KUALA LUMPUR: An application by Tengku Datuk Seri Zafrul Tengku Abdul Aziz, seeking to file his affidavit in Datuk Seri Najib Razak’s application for leave to initiate judicial review, has been dismissed.
The affidavit by Tengku Zafrul was linked to a purported royal addendum order that should place the former prime minister under house arrest.
The Minister of Investment, Trade and Industry had wanted to file his own affidavit in the main application to correct “factual inaccuracies” in a supplementary affidavit, filed by Deputy Prime Minister Datuk Seri Dr Ahmad Zahid Hamidi in support of Najib’s application.
However, High Court Judge Amarjeet Singh dismissed Tengku Zafrul’s application in an in-chambers proceeding yesterday.
When met by reporters, Senior Federal Counsel Ahmad Hanir Hambaly, who appeared for the Attorney-General’s Chambers, said the matter was still at the ex parte leave stage and that there was no law provision for Tengku Zafrul to insert his affidavit at this point.
“The applicant (Tengku Zafrul) can try again (in his legal action) when the court allows leave on the main application (by Najib),” he said.
Lawyer Tan Sri Muhammad Shafee Abdullah, who represented Najib, said he objected to Tengku Zafrul’s application because the applicant was not a party to the main suit.
Tengku Zafrul was represented by lawyer Datuk Sunil Abraham.
On April 22, Tengku Zafrul wrote to the High Court through his solicitors from Cecil Abraham & Partners that he was seeking leave to file an affidavit that would specifically address the averments contained in paragraph six of the affidavit by Ahmad Zahid, dated April 9.
In the paragraph, Ahmad Zahid claimed he was shown a copy of the addendum order on Tengku Zafrul’s phone, which the minister personally photographed or scanned from an original copy as shown to him by the former Yang di-Pertuan Agong.
On April 9, Ahmad Zahid affirmed the affidavit in support of Najib’s application for leave for judicial review in his claims that there was a royal addendum order granted to him along with his royal pardon.
In his document, Ahmad Zahid said the royal addendum from the former Yang di-Pertuan Agong Al-Sultan Abdullah Ri’ayatuddin Al-Mustafa Billah Shah, which would allow Najib to go under house arrest, indeed existed.
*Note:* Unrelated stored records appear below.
Computed values

We ran rev-vdW-DF2 on Ta2Ru in P-3m1 (remark: doubtful: it includes the strain energy of another functional's geometry) and found that its formation energy is -0.30 eV per atom.
We ran BEEF-vdW on Sn4SiGe5 in R3m, no. 160 (pressurized to 2 GPa) and found that its atomic volume is 27.8 A^3/atom.
We ran rMS-RPBEl on PtPdAgIn in Pmmm, no. 47 and found that its atomic volume is 16.5 A^3/atom.
We ran r²SCAN on CoBi2O6 in P-31m, no. 162 (under uniaxial strain of +2.4% in the [0001] direction, other dimensions fixed) (remark: doubtful: two programs disagree under PBEsol) and found that its net magnetization is 0.34 μB/atom.
When Sr2TlIO6 in R3 is calculated with MACE-MPA-0 (machine-learned potential), the lowest optical phonon frequency at Γ (imaginary shown as negative) is 60.89 1/cm.
We ran GGA-PBEsol on SnSi5 in Imm2, no. 44 (uniaxial strain ε = -1.5% along [001]) and found that its atomic volume is 21.9 A^3/atom.
When Ag2ZnGeS4 in I-42m is calculated with PET-MAD-S 1.6 (machine-learned potential), the elastic stiffness coefficient c44 is 24.58 GPa, the highest zone-center phonon frequency of the computed cell is 358.6 1/cm, the Poisson's ratio (Voigt–Reuss–Hill average) is 0.353, the polycrystalline P-wave velocity is 4.306 km s⁻¹, the S-wave velocity of the polycrystalline material is 2.051 km s⁻¹ and the Debye temperature derived from elastic moduli is 247.2 K.
We ran r²SCAN+rVV10 on YInS2 in R-3m, no. 166 and found that its computed bandgap is 1.24 eV.
When Al2GeS in I-42d, no. 122 is calculated with SG4 (remark: without LO-TO splitting), the highest optical phonon frequency at Γ is 389 1/cm.
When SnBi4S7 in P-3m1, no. 164 (uniaxial strain ε = -1.2% along [11-20]) is calculated with rVV10, the atomic volume is 26.5 A^3/atom.
We ran r²SCAN on TiSiO4 in I41/a, no. 88 (remark: without LO-TO splitting) and found that its highest optical phonon frequency at Γ is 911 1/cm.
When PtNi3O6 in R3, no. 146 is calculated with MACE-MPA-0 (machine-learned potential), the atomic volume is 10.3 A^3/atom.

The Umno president said he was shown the document by Tengku Zafrul, who was the former Selangor Umno treasurer, at his (Ahmad Zahid) house at Country Heights on Jan 30.
Najib filed the application for leave for judicial review on April 1.
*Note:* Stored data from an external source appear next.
Formula; Symmetry; Case; Method; Remark; Surface energy per unit area [J m⁻²]
beta-tin(IV) nitride; -; (0001) slab, 5.2 Å slab; RPBE; doubtful: it includes the strain energy of another functional's geometry; 1.27
CoNiAl2; P4/mmm, #123; (110) slab, 4.1 Å slab; SevenNet-0 (machine-learned potential); -; 1.78
gamma-TiCu; P4/nmm; (100) surface, 7.8 Å film; DFT-r2SCAN; doubtful: it includes the strain energy of another functional's geometry; 2.26
rocksalt barium monoxide; -; (001) slab, 8.4 Å slab; DFT-r2SCAN; -; 0.44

At the MS-B86bl level, Gd2Mn2O7 (C2/m) (-3.6% uniaxial strain along [100]) shows a N(E) within ~0.4 eV of E_F of 0.219 states/eV per atom, a spin polarization near E_F of 99.79 % and a largest local magnetic moment (spin contribution) of 6.843 Bohr magnetons.
At the M11 level, GeBr₄ (I4̄2m) (at 6 GPa) shows a calculated electronic band gap of 7.97 eV.
According to PBEsol, Ta₃TiRh₄Cu₁₆ (P4̄3m) (at 8 GPa) has a mean atomic volume of 12.1 Å3/atom.
At the r2SCAN level, Pt₃CuNiAl₃ (I4mm) (-1% biaxial strain in the (100) plane) shows a N(E) within ~0.4 eV of E_F of 0.416 states/eV per atom, an E_strain of 2.203 meV atom⁻¹ and a ⟨σ_∥⟩ (tension positive) of -2.548 GPa.
According to PBEsol, Eu₂CN₂Cl₂ (C2/m) has a ΔE_f of -1.58 eV/atom.
At the r2SCAN level, LiLa2FeO6 (R-3) (+1.5% uniaxial strain along [0001], other dimensions held) (remark: not the ground state; doubtful) shows a hole effective mass (harmonic mean over directions) of 2.830 m_e.
At the r2SCAN level, RaSr₂RhO₅ (Immm) (on the lattice of BaSr2RhO5) shows a calculated electronic band gap of 0.00 eV.
According to r²SCAN+D3(BJ), Mg₂CdSn₃O₆ (Cm) (+6.75% shear strain between [100] and [010]) has a hole effective mass (harmonic mean over directions) of 0.895 m_e, an E_strain of 1.979 meV atom⁻¹ and a shear stress of 0.577 GPa.
According to r2SCAN, YScCSe (P63mc) has a ΔE_f of -1.41 eV/atom.
At the PBEsol level, Ti₂TaMoCo₁₂ (Fmm2) (at 2.5 GPa) shows a longest Ti bond length in the first coordination shell of 2.567 Å and a ΔV/V of -1.068 %.
At the r2SCAN level, CuGeP₂ (Ama2) shows a mean atomic volume of 18.5 Å3/atom.
According to rMS-RPBEl, Cu₂Te₃ (R3̄m) has a N(E) within ~0.2 eV of E_F of 0.547 states/eV per atom.
According to PBEsol, GaAl₃BP₅ (R3m) has a mean atomic volume of 18.6 Å3/atom.
At the rMS-RPBEl level, La₃Mg₄Lu (P4/mmm) shows a calculated electronic band gap of 0.00 eV.
According to PBEsol, Mn₄CoPdNi₂ (Cmmm) (at 10 GPa) has a N(E) within ~0.2 eV of E_F of 1.505 states/eV per atom, a spin polarization near E_F of 8.11 % and a largest local magnetic moment (spin contribution) of 0.147 Bohr magnetons.
At the HSE06 level, Ta₄RhFe₃ (P4/mmm) shows a N(E) within ~0.2 eV of E_F of 0.642 states/eV per atom, a spin polarization near E_F of 37.46 % and a largest local magnetic moment (spin contribution) of 2.583 Bohr magnetons.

He named the Home Minister, the Commissioner General of Prisons, the Attorney-General, the Federal Territories Pardons Board, the Minister in the Prime Minister’s Department (Law and Institutional Reform), director-general of legal affairs at the Prime Minister’s Department, and the government as the first to seventh respondents, respectively.
In the notice of application, Najib sought a mandamus order that all of the respondents or one of them answer and verify the existence of the addendum order, dated Jan 29.
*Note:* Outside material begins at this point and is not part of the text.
DFT results

Calculations on C22H28MnN6O10S2 (P-1) with r2SCAN+rVV10 yield an average electron effective mass of 5.40 m₀.
With r2SCAN+rVV10, we obtain for C13H10N4O (P-1) an average electron effective mass of 2.40 m₀.
Calculations on lithium hexafluorovanadate(III) (Li3VF6) (Pna2_1) with r2SCAN+U yield an average electron effective mass of 41.00 m₀.
Calculations on C24H42As2Cl2Pd (P-1) with r2SCAN+rVV10 yield an average electron effective mass of 6.00 m₀.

The former prime minister is seeking that if the addendum order exists, all or one of the respondents must execute the royal order and immediately move him from the Kajang Prison to his residence in Kuala Lumpur, where he would serve his remaining sentence under house arrest.
Justice Amarjeet fixed June 5 to deliver his decision on Najib’s leave application.